Who has redefined what it means to think outside the law (aka OUTLAW) and is helping each of us in the process?
Meet Ryan McClead. Ryan is the Senior Vice President, North America at Neota Logic. Ryan is a 2018 Fellow-elect of the College of Law Practice Management and a 2015 FastCase 50 recipient. He is a regular contributor to the popular 3 Geeks and a Law Blog. Prior to joining Neota, Ryan led the Global Legal Technology Innovation initiative at Norton Rose Fulbright. He has spent the last 14 years in legal technology advocating for and implementing policies, procedures, and tools to improve the flow of knowledge and the pace of innovation within firms.
Enjoy getting to know this Outlaw!
Q: What is your motto?
A: My motto is “Question Everything”. It may seem somewhat paranoid or suspicious, but I find that most people don’t question what they do and think nearly enough. Most people accept things at face value. Ask someone why they do something a particular way and the answer will likely be “Because that’s the way we do it.” or “That’s the way I was taught.” Ask someone why they believe what they believe and you’ll likely get the same response. Questioning everything leads to experiencing as much as possible and forces me to change even when change is difficult or uncomfortable.
Q: Share something that you’ve done in the past that set you apart from your peers.
A: I had an entirely different ‘career’ as a musical theater composer before I ended up in Legal. I put career in quotes, because it’s hard to call it a career when I never really made any money. I moved to New York and spent 15 years actively writing music and putting together shows before I ended up in legal technology.
Q: What got you into working in the legal industry?
A: During my music career, I had a series of short-lived and temp jobs in everything from fashion merchandising to investor relations. None of these were ever career alternatives, they were just ways to pay the bills until I made money with music. The last such job I had was on the help desk at a law firm. At a certain point, I realized I wasn’t even getting enjoyment and pleasure out of the music anymore, let alone a paycheck, and I threw myself into the technology thing. Since I was at a law firm, I focused on legal technology. Which turned into knowledge management for a while and eventually technology innovation.
Q: Always paying attention or do you daydream?
A: I daydream all the time. Don’t get me wrong, I can focus and pay attention just fine, but daydreaming is a big part of what I do. If you are trying to be creative or innovative and you don’t take time to daydream, I assure you, you are doing it wrong. Having knowledge and expertise is important, but it’s equally important to make the time to think, to dream, and to imagine what could be.
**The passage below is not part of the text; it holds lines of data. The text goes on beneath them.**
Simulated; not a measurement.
{"formula": "KF", "space_group": "Fm-3m", "property": "phonon spectrum", "method": {"name": "harmonic phonons by finite displacements in r²SCAN", "program": "Our DFT code for the forces and phonopy 4.13 for the interpolation, with our own scripts for the force constants and sums", "known_error": "In our tests of r²SCAN on insulators without moments, the highest optical frequency at Γ, without any longitudinal shift, was typically 1.3% from the measured one (91 crystals) and the entropy at 298 K 1.2% (62), with nine in ten within about 6 and 4%, but one soft polar mode was 30% too low."}, "notes": ["The force constants are from frozen waves at 16 distinct wavevectors, on a superlattice that is at least 22 Å across.", "The LO–TO splitting is from Born charges and ε∞ found by perturbation theory in our DFT code with r²SCAN.", "The optical frequencies at Γ are without the shift of the longitudinal modes.", "The sums over the modes are given whether or not the crystal survives to each temperature, and leave out anharmonicity and thermal expansion.", "An instability between the calculated wavevectors could be missed, as could a weak one to a uniform strain.", "The Debye temperature is that of a Debye spectrum with the same mean frequency, and can lie far from the usual one, which rests on the sound waves.", "The dispersion's lines are in the reciprocal axes of the conventional cell, and run from Γ up to the wave that doubles the primitive cell. A point with * is interpolated, which is least sure for the lowest branches, and can make a real mode imaginary. At ζ = 0 the longitudinal modes have their shift for that direction.", "The remaining notes are on the crystal's structure and ground state.", "The gap of a halide in r²SCAN is typically 25 to 35% too narrow, by our tests."], "caution": "The crystal's structure or ground state is in some doubt; see the notes after the results.", "values": {"has_imaginary_modes": false, "highest_frequency_cm-1": 324, "optical_frequencies_at_gamma_cm-1": [193, 193, 193], "highest_longitudinal_frequency_at_gamma_cm-1": 324, "frequencies_at_zone_boundary_cm-1": {"X": [85, 85, 167, 200, 200, 210], "L": [119, 119, 177, 177, 197, 261]}, "dispersion_cm-1": {"(ζ, 0, 0)": {"ζ = 0": [0, 0, 0, 193, 193, 324], "ζ = 1/4*": [33, 33, 83, 195, 195, 309], "ζ = 1/2*": [61, 61, 147, 197, 197, 266], "ζ = 3/4*": [79, 79, 177, 199, 199, 219], "ζ = 1": [85, 85, 167, 200, 200, 210]}, "(ζ, ζ, 0)": {"ζ = 0": [0, 0, 0, 193, 193, 324], "ζ = 1/4*": [50, 73, 100, 186, 196, 306], "ζ = 1/2*": [104, 118, 166, 176, 201, 255], "ζ = 3/4*": [104, 144, 149, 191, 207, 213], "ζ = 1": [85, 85, 167, 200, 200, 210]}, "(ζ, ζ, ζ)": {"ζ = 0": [0, 0, 0, 193, 193, 324], "ζ = 1/8*": [42, 42, 61, 192, 192, 319], "ζ = 1/4*": [79, 79, 119, 188, 188, 304], "ζ = 3/8*": [107, 107, 170, 181, 181, 279], "ζ = 1/2": [119, 119, 177, 177, 197, 261]}}, "density_of_states": {"bin_width_cm-1": 20, "percent_of_modes": [0, 0, 2, 3, 8, 13, 9, 6, 11, 26, 9, 4, 4, 3, 2, 1, 0]}, "mean_frequency_cm-1": 166, "mean_frequency_by_element_cm-1": {"K": 140, "F": 192}, "debye_temperature_of_the_mean_frequency_K": 318, "widest_gap_cm-1": 0, "zero_point_energy_meV_per_atom": 30.9, "vibrational_free_energy_meV_per_atom": {"50 K": 30, "100 K": 27, "200 K": 9, "298 K": -20, "600 K": -152, "1000 K": -387}, "vibrational_entropy_J_per_K_mol_atoms": {"50 K": 2.7, "100 K": 10.4, "200 K": 23.8, "298 K": 32.9, "600 K": 49.8, "1000 K": 62.4}, "isochoric_heat_capacity_J_per_K_mol_atoms": {"50 K": 6.5, "100 K": 15.8, "200 K": 22.0, "298 K": 23.5, "600 K": 24.6, "1000 K": 24.8}, "isochoric_specific_heat_at_298_K_J_per_g_K": 0.81, "mean_on_site_force_constant_N_per_m": {"K": 51, "F": 44}, "rms_displacement_along_one_axis_at_298_K_Å": {"K": 0.125, "F": 0.132}, "rms_displacement_along_one_axis_at_0_K_Å": {"K": 0.06, "F": 0.072}}, "measured": ["The measured heat capacity is 24.5 J/(K·mol of atoms), at 300 K (quoted by Nath et al., arXiv:1603.06924, 2016).", "The measured standard entropy is 33.3 J/(K·mol of atoms), at 298 K (quoted by the CRC Handbook of Chemistry and Physics, 2000).", "The measured highest infrared-active phonon that isn't an LO mode is 191 cm⁻¹, by far-infrared transmission, on a film (Fuller, thesis, 1965).", "A measured heat capacity is at constant pressure, and so tends to lie above one at constant volume. It also includes any share of the spins and of the conduction electrons.", "A measured entropy includes any share of the spins and of the conduction electrons, and what expansion adds, which a value at a fixed volume leaves out.", "A measured frequency includes anharmonicity, which a harmonic one leaves out, and a mode that the measurement doesn't see can lie higher.", "Measured: Debye temperature 336 K (cubic).", "Measured: Debye temperature 336 K (from elastic constants at 4.2 K).", "Measured: heat capacity 50 J/(mol K) (298 K).", "Measured: heat capacity 49.04 J/(mol K) (298 K).", "Measured: heat capacity 49 J/(mol K) (300 K).", "Measured: highest zone-centre phonon 185.8 cm⁻¹.", "Measured: standard entropy 66.6 J/(mol K) (298 K).", "Measured: standard entropy 66.57 J/(mol K) (298 K).", "Measured: standard entropy 66.5 J/(mol K), or 33.2 J/(K·mol of atoms) (NaCl type, 298 K).", "Measured: zone-centre LO phonon 326 cm⁻¹ (cubic).", "Measured: zone-centre LO phonon 334 cm⁻¹ (rock salt)."], "structure": {"cell": {"a": 5.318}, "sites": [["K", "4a", 0, 0, 0], ["F", "4b", 0.5, 0.5, 0.5]], "relaxed_in": "r²SCAN", "starting_structure": "a measured one from the Crystallography Open Database"}, "ground_state": {"method": "r²SCAN", "program": "our DFT code", "energy_above_hull_meV_per_atom": 0, "magnetic_order": "none"}, "notes_on_the_results": {"notes": ["The zone's boundary is listed only where a wave doubles the cell. The softest mode there has 68% of its kinetic energy on K and 32% on F, and moves the atoms mostly across the wavevector.", "The spectrum has no gap wider than 6 cm⁻¹.", "The remaining notes are on the crystal's structure and ground state.", "Only estimates put some other structures of this formula higher, so one may still be lower. They rest partly on a stored DFT result in ABINIT's r²SCAN, shifted by a fit to the scale of our DFT code's r²SCAN, and partly on a structure that a learned potential relaxed, and DFT didn't."]}, "run_times": {"this_property": ["Our DFT code, r²SCAN single point, 28 runs: from 5 s (2 atoms, 6×6×6 k-mesh) to 14 s (12 atoms, 36 k-points) on 4 vCPUs (AMD EPYC), summing to 5.0 min.", "Our DFT code, r²SCAN DFPT permittivity and Born charges with their ground state (2 atoms, 6×6×6 k-mesh, further k-points of its own for the field's response): 6 s on 4 vCPUs (AMD EPYC).", "phonopy, phonon spectrum and thermal properties from given force constants (2 atoms): 2 s on 4 vCPUs (Intel Xeon).", "phonopy, phonon density of states from given force constants (2 atoms): 4 s on 4 vCPUs (Intel Xeon).", "phonopy, phonon dispersion from given force constants (2 atoms): 1 s on 4 vCPUs (Intel Xeon).", "Together these used 21 vCPU-minutes."]}}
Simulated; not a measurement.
{"formula": "V2Mn3Ge2", "space_group": "R3m", "property": "electric field gradients and quadrupole couplings", "method": {"name": "r²SCAN", "program": "dft", "known_error": "In our tests on 74 crystals, none a known magnet or with a U, 83 quadrupole couplings lay typically 10% from the measured ones, but small ones can be far off, and in four salts with nearly degenerate d orbitals Fe's Mössbauer splittings were mostly 1.6 to 3 times too large."}, "notes": ["The gradients are for atoms at rest. Vzz is the tensor's principal value of largest size. A coupling is the size of eQVzz/h, for the isotope's tabulated quadrupole moment Q (Stone, IAEA, INDC(NDS)-0833, 2021). A site's number counts its element's sites in the structure's order.", "The gradients are those of the magnetic state, whose order, uneven filling of the orbitals or slight distortion can give a site a gradient or an asymmetry that the structure's symmetry forbids. Where it makes a site's atoms differ, the largest is given. An NQR line leaves out the hyperfine field of that order, which would split it.", "The remaining notes are on the crystal's structure and ground state.", "r²SCAN can give a metal moments that are too large, or that the real one lacks, and can choose the wrong order.", "r²SCAN's large moments on Mn made several metals' volumes over 5% too large in our tests."], "structure": {"cell": {"a": 4.209, "c": 20.277}, "sites": [["V", "3a", 0, 0, 0], ["V", "3a", 0, 0, 0.4914], ["Mn", "3a", 0, 0, 0.1238], ["Mn", "3a", 0, 0, 0.6199], ["Mn", "3a", 0, 0, 0.8729], ["Ge", "3a", 0, 0, 0.2547], ["Ge", "3a", 0, 0, 0.7441]], "relaxed_in": "r²SCAN", "starting_structure": "a calculated one from the Open Quantum Materials Database"}, "values": {"sites": {"V1": {"Vzz_1e21_V_per_m2": -1.52, "asymmetry": 0.0, "Vzz_axis": "along c (towards a neighbouring Mn)", "isotope": "51V", "quadrupole_coupling_size_MHz": 1.91, "highest_NQR_line_MHz": 0.41}, "V2": {"Vzz_1e21_V_per_m2": 3.01, "asymmetry": 0.0, "Vzz_axis": "along c (towards a neighbouring Mn)", "isotope": "51V", "quadrupole_coupling_size_MHz": 3.78, "highest_NQR_line_MHz": 0.81}, "Mn1": {"Vzz_1e21_V_per_m2": 0.41, "asymmetry": 0.0, "isotope": "55Mn", "quadrupole_coupling_size_MHz": 3.29, "highest_NQR_line_MHz": 0.987}, "Mn2": {"Vzz_1e21_V_per_m2": -0.28, "asymmetry": 0.0, "isotope": "55Mn", "quadrupole_coupling_size_MHz": 2.22, "highest_NQR_line_MHz": 0.667}, "Mn3": {"Vzz_1e21_V_per_m2": -0.75, "asymmetry": 0.0, "isotope": "55Mn", "quadrupole_coupling_size_MHz": 5.97, "highest_NQR_line_MHz": 1.79}, "Ge1": {"Vzz_1e21_V_per_m2": 3.47, "asymmetry": 0.0, "isotope": "73Ge", "quadrupole_coupling_size_MHz": 16.4, "highest_NQR_line_MHz": 2.74}, "Ge2": {"Vzz_1e21_V_per_m2": -1.71, "asymmetry": 0.0, "isotope": "73Ge", "quadrupole_coupling_size_MHz": 8.12, "highest_NQR_line_MHz": 1.35}}}, "ground_state": {"method": "r²SCAN", "program": "dft", "energy_above_hull_meV_per_atom": 84, "magnetic_order": "ferrimagnetic"}, "notes_on_the_results": {"notes": ["By Löwdin's projections, V1's d orbitals hold 3.89 electrons, and dxy + dx²−y² − (dxz + dyz)/2 − dz² is −0.05, with z along the axis of Vzz; V2's d orbitals hold 3.95 electrons, and dxy + dx²−y² − (dxz + dyz)/2 − dz² is +0.08, with z along the axis of Vzz. These counts move charge from anions to cations, so they compare only between sites with like neighbours, and to about 0.03 electron. A positive imbalance makes Vzz more positive, but uneven p orbitals, which aren't counted, often outweigh it.", "At Mn1, Mn2, Mn3, Ge1 and Ge2, a coarser mesh of k-points may change the gradient by up to a quarter, or by 0.04 × 10²¹ V/m² where it is small."]}, "run_times": {"this_property": ["r²SCAN single point with electric field gradients, 2 runs (7 atoms, spin-polarised): 74 s (2,048 k-points) and 2.5 min (4,000 k-points) on 16 vCPUs (AMD EPYC).", "r²SCAN single point (7 atoms, 864 k-points, spin-polarised): 2.3 min on 4 vCPUs (AMD EPYC).", "Together these used 69 vCPU-minutes."]}}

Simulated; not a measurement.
{"fragment": "cyclo[CH2CH2CH2CH2CH2]", "formula": "C5H10", "face": "TaSi₂(10-12)", "about": "Part of a network of reactions for the thermal atomic layer deposition of TaSi2 on itself. The slab was cut from the crystal at rev-vdW-DF2's lattice (a = 4.800, c = 6.586 Å), and is 7.6 Å thick, with its lowest 52% of atoms held and Si outermost. In rev-vdW-DF2 it had the lowest surface energy of 24 endings of 6 low-index faces that aren't polar, each in its smallest cell, at chemical potentials midway between those of the film's equilibria with its two neighbouring solids. In rev-vdW-DF2's tests of this slab with Cl, CO and an adatom, a finer k-mesh than the energies' moved an energy of adsorption by up to 0.009 eV (0.6%), a wider cell (where the site was the same) by 0.01 eV (0.7%), and more held layers by 0.06 eV (3.8%), where the percentages are of those energies' mean size.", "method": "Plane-wave PAW DFT. rev-vdW-DF2 made the structures and vibrations, from starts that learned potentials proposed, and r²SCAN+rVV10, optB88-vdW and RPBE are single points on those structures. optB88-vdW is close kin to rev-vdW-DF2, so their agreement shows little, and RPBE has no dispersion, so it binds large fragments too weakly. A star marks what is adsorbed. Each fragment is alone in its cell on a clean face, where a film that grows is crowded and rough. Energies are electronic, with no zero-point energy unless they say so. The slab is Ta27Si60, with its lowest 45 atoms held, in a cell of 1.53 nm² by 25 Å, with a dipole correction. Its k-mesh is 2×2 shifted for structures and 3×3 shifted for energies, which are extrapolated from a Gaussian smearing of 0.2 eV. Each energy had a search for lower electronic states. rev-vdW-DF2's also tested for a magnet, and the other methods have spin only where it found one. Free molecules and solids were relaxed in rev-vdW-DF2 too, in cells and meshes of their own, and each method has one cutoff for them and the slab. Atoms count as bonded within 1.22 times the sum of their covalent radii plus 0.1 Å, and hollows of different stacking aren't told apart.", "search": "The learned potential PET-MAD relaxed 112 starts, which were made by docking it at random sites. It then tried 96 changes to the lowest. Another learned potential relaxed 144 more starts. DFT relaxed 5 of the proposed structures.", "known_errors": ["Against 9 binding energies of H, O and small molecules on Ru, Rh and Ir, derived from measurements, the mean absolute error was 0.33 eV (29% of the mean size) in rev-vdW-DF2, 0.49 (43%) in r²SCAN+rVV10, 0.33 (29%) in optB88-vdW and 0.29 (25%) in RPBE. In rev-vdW-DF2, all of them were too strong. RPBE's error is mostly that of NH₃ and two alkanes, which it binds too weakly or not at all. In rev-vdW-DF2, 7 differences between them of over 0.2 eV (0.61 on average) were 25% off, and 100% had the right sign. So rev-vdW-DF2 missed our pass mark (0.2 eV and 25%, with differences under 50% off and 85% right in sign). Trends between faces are barely tested. No measured case had a halogen, a precursor or a large ligand, or was on Mo or a compound.", "A random 75 early fragments were searched again, about three times as hard and from another seed. In rev-vdW-DF2 that found a state over 0.1 eV lower (3% of a mean formation energy) in 6 of them, by at most 0.8 eV. The larger ones among them had had about 50 to 65 starts on PET-MAD, where later ones have 112."], "adsorption_energy_eV": {"reaction": "cyclo[CH2CH2CH2CH2CH2](g) → cyclo[CH2CH2CH2CH2CH2]*", "rev-vdW-DF2": -0.43, "r²SCAN+rVV10": -0.44, "optB88-vdW": -0.53, "RPBE": 0.22, "range": "0.75 eV, 185% of their mean size (0.10 eV without RPBE)", "signs": "differ"}, "formation_energy_eV": {"reaction": "5 CH4(g) → cyclo[CH2CH2CH2CH2CH2]* + 5 H2(g)", "rev-vdW-DF2": 3.02, "r²SCAN+rVV10": 3.49, "optB88-vdW": 2.95, "RPBE": 4.33, "range": "1.38 eV, 40% of their mean size (0.54 eV without RPBE)", "signs": "agree"}, "desorption": {"about": "Whole, by detailed balance with an ideal gas, assuming that every collision sticks with no barrier, on 15 sites a nm². It may react sooner. The adsorbate's atoms vibrate harmonically on a rigid slab, with imaginary modes and those under 50 cm⁻¹ raised to that, which understates the entropy of what is loosely bound.", "°C": [200, 300, 400], "rev-vdW-DF2_zero_point_change_on_adsorbing_eV": -0.0, "free_energy_of_adsorption_at_10_Pa_eV": {"rev-vdW-DF2": [0.7, 0.92, 1.14], "r²SCAN+rVV10": [0.69, 0.92, 1.14], "optB88-vdW": [0.6, 0.83, 1.05]}, "log10_rate_constant_per_s": {"rev-vdW-DF2": [11.4, 12.0, 12.5], "r²SCAN+rVV10": [11.4, 12.0, 12.4], "optB88-vdW": [10.4, 11.2, 11.8], "range": [1.0, 0.8, 0.7]}, "unbound_at_this_structure_or_too_weakly_bound_for_a_rate_in": ["RPBE"]}, "in_rev-vdW-DF2": {"bonded": "no bond to the slab", "bonds_to_the_slab_Å": "none, and the nearest contact is 2.90 Å", "own_bonds_Å": {"C1–C4": 1.53, "C4–C7": 1.54, "C7–C10": 1.55, "C1–C13": 1.53, "C10–C13": 1.55}, "bader_charge_e": -0.06, "bader_charges_e": {"C1": 0.03, "C4": 0.04, "C7": 0.03, "C10": 0.03, "C13": 0.04}, "work_function_eV": {"clean": 4.94, "with_it": 4.83}, "largest_move_of_a_slab_atom_Å": 0.01, "wavenumbers_cm-1": "20 30 53 57 63 70 76 258 531 602 739 796 842 872 885 891 937 969 1015 1029 1136 1159 1179 1192 1235 1261 1270 1284 1296 1301 1422 1426 1433 1435 1455 2885 2887 2907 2931 2932 2962 2974 2977 2980 2992", "structure_Å": "C1 0.00 0.00 2.98; H2 0.22 0.13 1.91; H3 0.31 0.93 3.49; C4 0.72 -1.25 3.49; H5 0.72 -1.26 4.59; H6 1.77 -1.31 3.17; C7 -0.14 -2.41 2.94; H8 -0.06 -3.32 3.55; H9 0.21 -2.67 1.93; C10 -1.59 -1.86 2.88; H11 -2.01 -2.03 1.87; H12 -2.25 -2.36 3.59; C13 -1.48 -0.34 3.18; H14 -2.15 0.27 2.54; H15 -1.77 -0.14 4.22"}, "run_times": ["a search for a fragment's poses with the learned potential PET-MAD (102 atoms): 613 s on 16 vCPUs (Intel Xeon).", "relaxations with a learned potential, and not DFT (102 atoms): 18 s on one shared H100.", "rev-vdW-DF2 relaxation of a slab, 6 runs (87 to 102 atoms): 36 to 834 s each on 16 vCPUs (AMD EPYC, Intel Xeon).", "rev-vdW-DF2 single point on a slab, with a search for lower electronic states, 3 runs (87 to 102 atoms): 24 to 743 s each on 16 vCPUs (AMD EPYC, Intel Xeon).", "r²SCAN+rVV10 single point on a slab, with a search for lower electronic states, 2 runs (87 to 102 atoms): 135 to 581 s each on 16 vCPUs (AMD EPYC, Intel Xeon).", "optB88-vdW single point on a slab, with a search for lower electronic states, 2 runs (87 to 102 atoms): 43 to 108 s each on 16 vCPUs (AMD EPYC, Intel Xeon).", "RPBE single point on a slab, with a search for lower electronic states, 2 runs (87 to 102 atoms): 48 to 77 s each on 16 vCPUs (AMD EPYC).", "rev-vdW-DF2 force constants of an adsorbate by finite differences in the DFT code, 3 runs (102 atoms): 559 to 1,665 s each on 16 vCPUs (AMD EPYC, Intel Xeon)."]}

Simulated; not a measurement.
{"formula": "CaAgInF6", "space_group": "P4_2nm", "property": "Seebeck coefficient against doping and temperature", "of": {"carriers": "holes"}, "method": {"name": "Boltzmann equation at a constant relaxation time, on r²SCAN's bands with spin–orbit coupling", "program": "The DFT code and BoltzTraP2 26.3.1", "known_error": "In our only tests with gaps over 1 eV in r²SCAN, on three oxides and TiCoSb, whose gaps reach 2.2 eV, it fell short of all 14 measured coefficients, typically by a third."}, "notes": ["BoltzTraP2 interpolated the bands from 107 k-points that symmetry leaves distinct, and misses further points near the edges by about 1 meV.", "Each mass is that of one parabolic band with as many holes and the same conductivity or Seebeck coefficient.", "While one sign of carrier conducts, the coefficient depends on how the relaxation time changes with energy, and not on its length. The second set of values has scattering in proportion to the density of states, which in doped crystals missed measurements by more, nearly always falling short, and sometimes had the wrong sign.", "Doping only moves the Fermi level in the static crystal's bands, which is crude at 10²¹ per cm³. Phonon drag and polarons are left out, and whether the crystal can be so doped or so heated isn't calculated.", "The remaining notes are on the crystal's structure and ground state.", "r²SCAN puts Cu's and Ag's filled d levels too high, so such a compound's gap is typically 1 to 2 eV too narrow, and can close."], "caution": "Some of these results are doubtful; see the notes after them.", "values": {"net_doping_per_cm3": [1e+18, 1e+19, 1e+20, 1e+21], "seebeck_coefficient_microvolt_per_K": {"300 K": [811, 612, 413, 210], "600 K": [823, 625, 426, 222], "900 K": [828, 630, 431, 228]}, "seebeck_coefficient_with_scattering_by_density_of_states_microvolt_per_K": {"300 K": [834, 636, 437, 232], "600 K": [835, 636, 437, 232], "900 K": [835, 637, 438, 234]}, "seebeck_coefficient_by_axis_microvolt_per_K": {"a": {"300 K": [811, 612, 414, 210], "600 K": [823, 625, 426, 222], "900 K": [828, 630, 431, 228]}, "c": {"300 K": [750, 551, 352, 151], "600 K": [800, 602, 403, 204], "900 K": [832, 633, 435, 236]}}, "conductivity_over_relaxation_time_1e18_per_ohm_m_s": {"300 K": [0.0049, 0.049, 0.49, 4.8], "600 K": [0.0039, 0.039, 0.38, 3.7], "900 K": [0.0029, 0.029, 0.29, 2.7]}, "conductivity_over_relaxation_time_by_axis_1e18_per_ohm_m_s": {"a": {"300 K": [0.0074, 0.074, 0.74, 7.2], "600 K": [0.0058, 0.058, 0.58, 5.5], "900 K": [0.0043, 0.043, 0.43, 4.1]}, "c": {"300 K": [3.2e-05, 0.00031, 0.0031, 0.026], "600 K": [1.7e-05, 0.00017, 0.0017, 0.015], "900 K": [1.2e-05, 0.00012, 0.0012, 0.012]}}, "fermi_level_below_the_valence_band_top_eV": {"300 K": [-0.2, -0.14, -0.08, -0.02], "600 K": [-0.43, -0.31, -0.19, -0.07], "900 K": [-0.67, -0.49, -0.32, -0.13]}, "conductivity_mass_in_electron_masses": {"300 K": [5.7, 5.7, 5.7, 5.8], "600 K": [7.3, 7.3, 7.3, 7.6], "900 K": [9.7, 9.7, 9.8, 10]}, "seebeck_mass_in_electron_masses": {"300 K": [12, 12, 12, 10], "600 K": [6.4, 6.4, 6.4, 5.8], "900 K": [4.5, 4.5, 4.4, 4.1]}, "highest_power_factor_over_relaxation_time_1e10_W_per_m_K2_s": {"300 K": 21, "600 K": 18, "900 K": 14}, "doping_at_that_power_factor_per_cm3": {"300 K": 1e+21, "600 K": 1e+21, "900 K": 1e+21}, "seebeck_coefficient_at_that_power_factor_microvolt_per_K": {"300 K": 210, "600 K": 222, "900 K": 228}, "gap_of_these_bands_eV": 2.44}, "structure": {"cell": {"a": 5.205, "c": 10.516}, "sites": [["Ag", "2a", 0, 0, 0], ["Ca", "2a", 0, 0, 0.3303], ["In", "2a", 0, 0, 0.6659], ["F", "4c", 0.1777, 0.1777, 0.51], ["F", "4c", 0.1974, 0.1974, 0.8078], ["F", "4c", 0.2182, 0.2182, 0.179]], "relaxed_in": "r²SCAN", "starting_structure": "a calculated one from the Alexandria database"}, "ground_state": {"method": "r²SCAN", "program": "dft", "energy_above_hull_meV_per_atom": 37, "magnetic_order": "none"}, "notes_on_the_results": {"notes": ["The holes are so heavy that they may hop rather than move in bands, which the calculation assumes.", "The bands have a gap of 2.44 eV, against a gap of 2.50 eV without spin–orbit coupling.", "Within 0.3 eV of their top, the valence bands have maxima at R (one valley), at R (2 valleys), at Γ (one valley, 0.29 eV lower) and at M (one valley, 0.30 eV lower). Valleys with a barrier of under 15 meV between them count as one.", "The values without an axis are for grains of all orientations side by side. It can conduct under 5% as well along c as it does at best, so the coefficient there is of little use.", "The highest power factor is sought among the dopings of 10¹⁷ to 10²¹ per cm³ that give the coefficient the carriers' own sign, and leave the Fermi level within 0.5 eV of the gap. At 300, 600 and 900 K it is still rising at one of those limits."]}, "run_times": {"this_property": ["r²SCAN+SOC single point with band energies, 3 runs (18 atoms, 36 k-points): from 29 s (bands at 16 k-points) to 97 s (bands at 107 k-points) on 16 vCPUs (Intel Xeon), summing to 2.6 min.", "BoltzTraP2, band interpolation and Boltzmann transport (18 atoms, 22 bands, 107 irreducible k-points): 6 s on 4 vCPUs (AMD EPYC).", "BoltzTraP2, band interpolation and search for valleys (18 atoms, 22 bands, 107 irreducible k-points): 3 s on 4 vCPUs (AMD EPYC).", "Together these used 42 vCPU-minutes."]}}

Q: What is your idea of happiness?
A: On the surface this is a straight-forward question, but the more I thought about it the more fascinating it became, because you’re not asking what makes me happy, but what is my “idea of happiness”. (And yes, like many things, I’m probably overthinking this.) My idea of happiness – the sense, emotion, and memory that I imagine when I think of ‘happiness’ as a concept – is lying in the cool grass on a warm summer day, looking up at the blue sky through the branches of a large tree. I don’t have a particular memory of doing that as a child or at any point in my life, but for some reason that’s the image that springs to mind when I think about being happy. A few weeks ago, I actually had the opportunity to do exactly that and after about 2 minutes I got bored and got up to go find something to do. So, maybe happiness is just having something to do?